Why it matters
  • Stakes. Jensen Huang, Nvidia’s chief executive, joined the US presidential delegation to Beijing on May 14 after a personal call from Trump — putting AI chip exports at the center of the highest-level US-China talks in years.
  • Stalemate. The Trump administration authorized sales of Nvidia’s H200 AI chips to Chinese customers last year, but not a single unit has shipped, with both sides unable to agree on the terms and conditions governing those sales.
  • Pressure. China is advancing domestic chip development through Huawei, Alibaba, and ByteDance — each designing AI silicon that narrows the gap with US products even without access to the H200.

Huang was not on the White House’s original list of executives traveling to Beijing. According to multiple reports, Trump placed a personal call after seeing press coverage of Huang’s absence, asking the Nvidia chief to join the delegation at the last minute. Huang confirmed the account at a media event in Beijing, saying simply: “President Trump asked me to come.”

The H200 problem

The H200 is Nvidia’s flagship inference accelerator — a step below the export-restricted H100 but still more capable than anything China’s domestic semiconductor industry can currently produce at scale. The Trump administration cleared it for Chinese sale in late 2025 as part of a broader recalibration of the January chip export order that restructured export-control tiers.

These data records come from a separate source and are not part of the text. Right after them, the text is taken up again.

HfZr2VN4 (space group Pmmm); DFT-PBEsol; bulk modulus B0: 255 GPa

{"compound": "GaMo2Si", "space_group": "P63/mmc", "method": "GGA-PBEsol", "atomic volume [Å³ per atom]": 15.9}
{"compound": "AgGa3PdRhY3", "space_group": "P-6", "system": "+0.75% strain applied along the [11-20] axis", "method": "HSE", "theoretical band gap [eV]": 0.00}
{"compound": "CdCl6RbSb", "space_group": "P312", "method": "HSE", "atomic volume [Å³ per atom]": 33.6}
{"compound": "AuLi2", "space_group": "I41/amd", "method": "GGA-PBEsol", "ΔHf [eV per atom]": -0.41}
{"compound": "CS2", "space_group": "P42/mnm", "method": "r2SCAN+rVV10", "theoretical smallest valence-to-conduction band gap at the same k-point [eV]": 3.117}
{"compound": "BaBi2HfO6", "space_group": "R3", "method": "r²SCAN", "remark": "doubtful", "harmonic average of the effective mass of holes over crystal directions [m_e]": 2.087}
{"compound": "TlRhS2", "space_group": "R3m", "method": "r²SCAN", "atomic volume [Å³ per atom]": 20.4}
{"compound": "Al6BGaN8", "space_group": "P3m1", "system": "in the InAl6BN8 lattice", "method": "rev-vdW-DF2", "harmonic average of the effective mass of holes over crystal directions [m_e]": 0.736}
{"compound": "Au3In2Ni4", "space_group": "C2/m", "system": "(001)-plane biaxial strain: +1%", "method": "r²SCAN", "maximum distance from In to its first-shell neighbors [Å]": 2.912, "out-of-plane strain normal to (001) [%]": -1.041}
{"compound": "CaHO2V", "space_group": "P4/mmm", "method": "HSE", "ΔHf [eV per atom]": -2.28}
{"compound": "Ga3Al3P4N2", "space_group": "P3m1", "method": "PBEsol+SOC", "GH [GPa]": 52.59, "Young's modulus (Voigt–Reuss–Hill average) [GPa]": 134.9, "c11 [GPa]": 173.8, "c12 [GPa]": 68.04, "c13 [GPa]": 55.55, "c33 [GPa]": 229.1}
{"compound": "Cr3Ge2V3", "space_group": "R32", "method": "DFT-LDA", "DOS near EF (about ±0.2 eV) [states/eV per atom]": 0.505}
{"compound": "InPt3Sc4", "space_group": "R-3m", "method": "GGA-PBEsol", "remark": "without LO-TO splitting", "highest phonon wavenumber at q = 0 (without LO–TO splitting) [cm-1]": 248}
{"compound": "BiCZr6", "space_group": "R-3", "method": "HISS", "atomic volume [Å³ per atom]": 21.2}
{"compound": "AgAu3Ga4O8", "space_group": "R-3m", "method": "MACE-MPA-0 (machine-learned potential)", "GH [GPa]": 48.53, "Young's modulus (Voigt–Reuss–Hill average) [GPa]": 129.2, "c11 [GPa]": 183.8, "c12 [GPa]": 76.60, "c13 [GPa]": 80.92, "c33 [GPa]": 351.9}
{"compound": "Hf2CAs", "space_group": "P63/mmc", "system": "+2% biaxial strain in the (0001) plane", "method": "SCAN", "DOS near EF (about ±0.2 eV) [states/eV per atom]": 0.414}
Calculated properties

* layered LCO (space group R$\bar{3}$m, no. 166), uniaxially strained by +2.4% along [1$\bar{1}$00]: HSE computed E$_{g}$ (direct) 4.275 eV
* L12 NbZn$_{3}$: WC computed band gap E$_{g}$ 0.00 eV
* ordered Rb$_{0.5}$K$_{1.5}$NaAs (space group P3m1, no. 156), -3% strain along [11$\bar{2}$0], no Poisson relaxation: r²SCAN lowest zone-center optical phonon frequency (negative if imaginary) 49.14 cm^-1
* B$_{2}$PAs (space group P$\bar{4}$m2, no. 115): GGA-PBEsol computed band gap E$_{g}$ 0.93 eV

Nvidia disclosed in February that, despite the authorization, no H200s had received final clearance to ship to Chinese customers, with negotiations over end-use assurances, resale restrictions, and monitoring mechanisms stalled on both sides.

Huang has been lobbying the administration for months to resolve those sticking points, arguing that blocking sales does not slow Chinese AI development — it only shifts procurement toward Huawei’s Ascend chips and deepens Beijing’s motivation to reach chip self-sufficiency. Trump told Xi that opening China to US businesses would be his “first request,” framing commercial access as the primary American ask alongside trade-balance discussions.

Summit dynamics

Huang joined a delegation that also included Elon Musk, Tim Cook, and Cristiano Amon of Qualcomm. The breadth of the corporate contingent reflects a White House strategy of pairing geopolitical demands with commercial incentives — using market access as both a carrot and a bargaining chip in negotiations over Taiwan, Iran, and trade balances.

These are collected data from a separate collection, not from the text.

Simulation summary

TiNiGe (space group Pnma), O at an interstitial site (O_i)
functional: BEEF-vdW
single-atom oxygen binding energy in the host: 1.47 eV
volume change on inserting one O atom: 9.6 Å³
change in total magnetic moment of the cell on adding one O atom: 0.00 Bohr magnetons

crystal of silicon grown at 900 °C with gallium impurities at a density of 10^20 cm⁻³
functional: our DFT code (r2SCAN)
log10 of the free hole concentration p in cm⁻³: 20.00
log10 of the compensating charge density in cm⁻³: 12.02
chemical-potential supersaturation: -0.0435 eV

BiGa2Al(BO3)4 (space group C2)
functional: DFT-r2SCAN
cell volume per atom: 9.6 A^3/atom

InP with 2×10¹⁴ cm⁻³ Cd at +0.6% strain
functional: VASP (PBEsol)
binding energy E_b: 36.1 meV
impurity freeze-out temperature: 58.9 K

NaLi2Au (space group Fm-3m), (111) surface
functional: PET-MAD
transition-state energy for NH3 dissociation (MLIP energies and geometries): 0.53 eV
non-dissociative NH3 adsorption energy for structures optimised and evaluated with a machine-learning interatomic potential: -0.55 eV
MLIP energy of adjacent coadsorbed NH3 fragments (MLIP-relaxed structures): -0.57 eV

In2O3: In2O3 with 1 Al, 1 N and 2 H added, and 1 In removed, in charge state −1, structure 679dda
functional: our DFT code (PBEsol)
energy relative to the initial configuration: -3.31 eV

CeNiGa2 (space group Cmcm)
functional: DFT-r2SCAN
E_f: -0.61 eV atom⁻¹

ZnThN2 (space group R-3m)
functional: HSE06+D3
E_f: -0.99 eV atom⁻¹

GaP with 3×10¹³ cm⁻³ Cd at +0.1% strain
functional: VASP (r2SCAN)
remark: the next with an even envelope
spacing to the next energy level: 5.22 meV

HF in the presence of O=C(O)C(Cl)(Cl)Cl at 500 Pa and 210 °C
functional: our DFT code (PBE-D3)
remark: the pressure is the additive's, beside 1,000 Pa of HF
additive-assisted transition-state energy on nitride: -0.63 eV
helper-mediated fraction of the overall rate on nitride: 0.43
additive-assisted transition-state energy on oxide: 0.00 eV
log₁₀ S (selectivity for nitride): 3.79

RbBa3(N3)Te3 (space group P2/m), H at an interstitial site (H_i)
functional: r2SCAN, against HSE06's band edges
depth of the deepest CTL from the closest band edge: 1.12 eV
donor CTL below the CB minimum: 1.12 eV
acceptor ionization energy: 1.27 eV

Pa2N2Te (space group P-3m1), (01-12) surface
functional: r2SCAN+rVV10
surface energy: 1.29 J/m^2

BaPb3ZnF10 (space group I4mm)
functional: DFT-r2SCAN
E_f: -2.89 eV atom⁻¹

Th3CN2 (space group P-3m1), (01-11) surface
functional: DFT-r2SCAN
surface energy: 1.33 J/m^2

Ti2SnH3 (space group P4/nmm)
functional: DFT-r2SCAN
cell volume per atom: 11.3 A^3/atom

Ca3GeO5 (space group Pmn21)
functional: DFT-r2SCAN
cell volume per atom: 14.4 A^3/atom

LaRu2Al2B (space group P4/mmm)
functional: DFT-r2SCAN
magnetization M: 0.00 μB per atom

LiCa (space group Pm-3m)
functional: r2SCAN+rVV10
magnetization M: 0.00 μB per atom

GdAlSi (space group I41md)
functional: DFT-r2SCAN
magnetization M: 0.00 μB per atom

Si: silicon with 1 B and 1 H added, and 3 Si removed, structure 32a53a
functional: our DFT code (PBEsol)
energy relative to the initial configuration: -1.45 eV

ThTc2B2 (space group Fddd)
functional: DFT-r2SCAN
mass per unit volume: 9.73 g/cc
energy above the convex hull of competing phases: 44 meV atom⁻¹
crystal binding energy relative to isolated atoms: 6.56 eV atom⁻¹
DOS at E_F: 0.72 per eV per atom

CuScSe2 (space group P3m1), (01-12) surface
functional: r2SCAN+rVV10
semilocal ionisation potential IP = E_vac − E_V: 4.98 eV
electron affinity at the semilocal level: 4.15 eV

AlB2 (space group P6/mmm), (0001) surface
functional: DFT-r2SCAN
H2 dissociation barrier starting from the gas-phase molecule at the r2SCAN level: 0.31 eV
E_TS for H2 dissociation in r2SCAN: 0.31 eV
H2 dissociated-state energy with the fragments next to each other (r2SCAN meta-GGA): -1.38 eV

BaIr2Al2 (space group P4/nmm), (001) surface, alternative slab cut
functional: DFT-PBE
surface energy: 1.01 J/m^2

DFT results

## LaScP (space group I4/mmm)
r²SCAN results
density: 5.018 g/cm³
mean distance to the nearest neighbour: 2.922 Å
lattice constant a: 4.243 Å
lattice constant c: 15.79 Å
mean distance from the P site to its 9 nearest neighbours: 3.010 Å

First-principles data

PBEsol gives monoclinic TiMoN2 (space group C2/m, monoclinic) (+1.6% biaxial strain in (100), no Poisson relaxation) a DOS within ~0.4 eV of E_F of 0.369 states/eV per atom, a strain energy E_s of 12.60 meV/atom and an average of the two in-plane principal stresses (tension taken as positive) of 12.69 GPa.
PET-OMAD-S (machine-learned potential) predicts that monoclinic Pb2SiC (space group Cm, monoclinic) has an atomic volume of 21.3 A^3/atom.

Analysts say a full semiconductor breakthrough before the summit ends looks unlikely, given the complexity of the end-use monitoring dispute and China’s domestic political incentive to demonstrate independence from US hardware. But Huang’s presence ensures that whatever framework emerges from Beijing carries an explicit AI infrastructure dimension — a detail that will matter as the two largest AI markets negotiate what their technological relationship looks like in the years ahead.